UNITED STATES
COURT OF APPEALS
FOR THE NINTH
CIRCUIT
JEFFREY HUNTER MENDLER, ) No.
98-16061
dba JEFFREY HUNTER )
)
Plaintiff/Appellant, ) CV-96-2624-TEH
)
v. )
)
WINTERLAND PRODUCTION, )
LTD., and SAN DIEGO YACHT )
CLUB, )
)
Defendants/Appellees. )
_______________________________)
-o0o-
FOR THE NORTHERN DISTRICT OF
CALIFORNIA
HONORABLE THELTON E.
HENDERSON, PRESIDING
(Case No. CV-96-2624-THE)
-o0o-
JEFFREY
A. BERCHENKO
ALAN
KORN
Berchenko
& Korn
240 Stockton Street, 3rd Floor
San Francisco, CA 94108
(415) 362-5700
Attorneys for Appellant
Jeffrey Hunter Mendler
INTRODUCTION
On June 2, 1999, this Court granted Appellees Winterland
Concessions Co. and San Diego Yacht Club's motion for leave to file
supplemental brief following oral argument.
Pursuant to this Court's Order, Appellant Jeffrey Hunter Mendler, dba
Jeffrey Hunter, hereby submits his response to the supplemental brief.

Task:
List the full names of all the individual people who appear in the court brief, leaving out business names and any "dba" name.

Material provided:
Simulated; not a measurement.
{"formula": "Mg5ZnO6", "space_group": "C2/m", "property": "point defect", "of": {"defect": "Mg vacancy", "site": ["Mg", "4g", 0, 0.3346, 0]}, "method": {"name": "HSE06 supercell at one k-point, with the atoms held where r²SCAN left them after a search in PBEsol, and corrected for its size", "program": "VASP 6.6.1, with our DFT code for the band gap and the permittivities, and pydefect 0.10.1 for the correction", "known_error": "This sort of defect wasn't checked systematically, but donors' levels deeper than 0.1 eV were 0.3 eV from measured ones on average, and anion vacancies' 0.5 eV; it binds localised holes less deeply than our study in r²SCAN, by up to 2 eV in the widest gaps."}, "notes": ["At a charge of 0 or above, the vacancy's holes can bond the anions around it in many ways. So further starting structures brought those anions together, or moved one towards the empty site. The most promising new structures, if any, were also relaxed in r²SCAN, and count where it finds them clearly lower. A still lower one isn't ruled out.", "Only the nearest neighbours are listed, so longer bonds may be left out.", "The remaining notes are on the crystal's structure and ground state.", "The gap in r²SCAN is typically 20 to 30% too narrow, by our tests."], "caution": "Some of these results are doubtful; see the notes after them.", "values": {"host_band_gap_eV": 5.5, "stable_charges": null, "transition_levels": [{"charges": "+2/-1", "above_valence_band_eV": null, "below_conduction_band_eV": null}, {"charges": "-1/-2", "above_valence_band_eV": 0.91, "below_conduction_band_eV": 4.59}]}, "structure": {"cell": {"a": 5.164, "b": 8.94, "c": 5.163, "beta": 109.51}, "sites": [["Mg", "2a", 0, 0, 0], ["Mg", "4g", 0, 0.3346, 0], ["Mg", "4h", 0, 0.1669, 0.5], ["Zn", "2d", 0, 0.5, 0.5], ["O", "4i", 0.2467, 0, 0.7535], ["O", "8j", 0.2472, 0.1687, 0.2479]], "relaxed_in": "r²SCAN", "starting_structure": "a calculated one from the Alexandria database"}, "ground_state": {"method": "r²SCAN", "program": "our DFT code", "energy_above_hull_meV_per_atom": 15, "magnetic_order": "none"}, "notes_on_the_results": {"notes": ["Charges from +4 to −2 were calculated, in a supercell of 96 atoms whose images lie 10.3 Å apart. There, at one mean-value k-point, away from Γ, VASP relaxed 44 defect structures with PBEsol, and then, with r²SCAN, the best at each charge that the defect held. A relaxation stops, often at its first step in the second functional, once it is predicted to gain under 4 meV more in the first or 8 meV in the second, and that gain is counted. One that runs out of steps may have up to 50 meV left. The size correction (after Kumagai and Oba) uses a static permittivity of 11.3 to 11.4 by axis. Of three sites it is on the one that is lowest at a charge of −2, by 0.04 and 0.08 eV in PBEsol. Its other charges were started only there, and on another site its levels may differ.", "VASP then ran HSE06 on three of the defect's structures and on the perfect cell, with the atoms held. Those are the states that were stable in r²SCAN or might become so, and the hybrid hasn't tested any other charge. The valence-band top is the perfect cell's highest level, moved by r²SCAN's step from its k-point to the true top, and the gap of 5.5 eV is HSE06's by our DFT code.", "As the Fermi level rises through the gap, the defect's charge seems to go from +2 to −1, then −2. (+2/−1) isn't settled: at a charge of 0, a further hole may well be held like the one before it, but this method can't show by how much. The charge of +2 may not be stable at all, since the state at a charge of 0 may lie lower. (−1/−2) lies 0.91 eV above the valence-band top and 4.59 eV below the conduction-band bottom.", "Counting from the valence-band top, the study from r²SCAN's energies, in the same gap, has (+2/0) not settled; (0/−1) not settled; (−1/−2) at 1.66 eV. That study's energy at a charge of −1 isn't plain r²SCAN's, whose self-interaction tends to spread a carrier. The trapped hole's energy is taken from its orbital, as calculated in the same structure without that carrier. Not all of that study's levels are settled.", "At a charge of −2, its 6 nearest O (at first 2.10 Å away) move about 0.15 Å outwards. At a charge of −1, with one unpaired electron and 43% of the atoms' spin on one O, its 6 nearest O (at first 2.10 Å away) move about 0.15 Å outwards. At a charge of +2, one O atom nearby moves 1.8 Å, into the empty site, and then has 2 O at 1.51 Å.", "At a charge of +2, HSE06 leaves a force of 1.4 eV/Å, net of any in the perfect cell, on an atom, so that state might gain up to some tenths of an eV by relaxing. With self-interaction taken out, the study in r²SCAN traps a hole 1.66 eV from the valence-band top, at a charge of −1. Methods can differ by half an eV or more on such a carrier, even on one structure.", "These further numbers aren't settled. By HSE06's own states, at +2, −1 and −2, (+2/−1) lies 0.36 eV above the valence-band top.", "HSE06 often makes so wide a gap too narrow, by a few tenths of an eV or, in the widest, by over 2 eV, so levels may lie further from one edge or both than is given, and one just inside the true gap may be missed."]}, "run_times": {"this_property": ["Our DFT code, r²SCAN single point (12 atoms, 84 k-points): 6 s on 4 vCPUs (AMD EPYC).", "Our DFT code, HSE06 single point with band energies (12 atoms, 60 k-points, bands at 2 k-points): 35 s on 16 vCPUs (AMD EPYC).", "Our DFT code, r²SCAN single point with band energies (12 atoms, 192 k-points, bands at 4 k-points): 11 s on 4 vCPUs (AMD EPYC).", "Our DFT code, r²SCAN DFPT Γ-point phonons, permittivity and Born charges with their ground state (12 atoms, 84 k-points, further k-points of its own for the field's response): 22 s on 16 vCPUs (AMD EPYC).", "pydefect, finite-size charge corrections, 43 runs: 2 to 3 s each on 4 vCPUs, summing to 88 s.", "Its runs, timed or not, include those on the perfect crystal, and the semilocal search for the defect's structures."]}}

Result below:
- Jeffrey Hunter Mendler
- Thelton E. Henderson
- Jeffrey A. Berchenko
- Alan Korn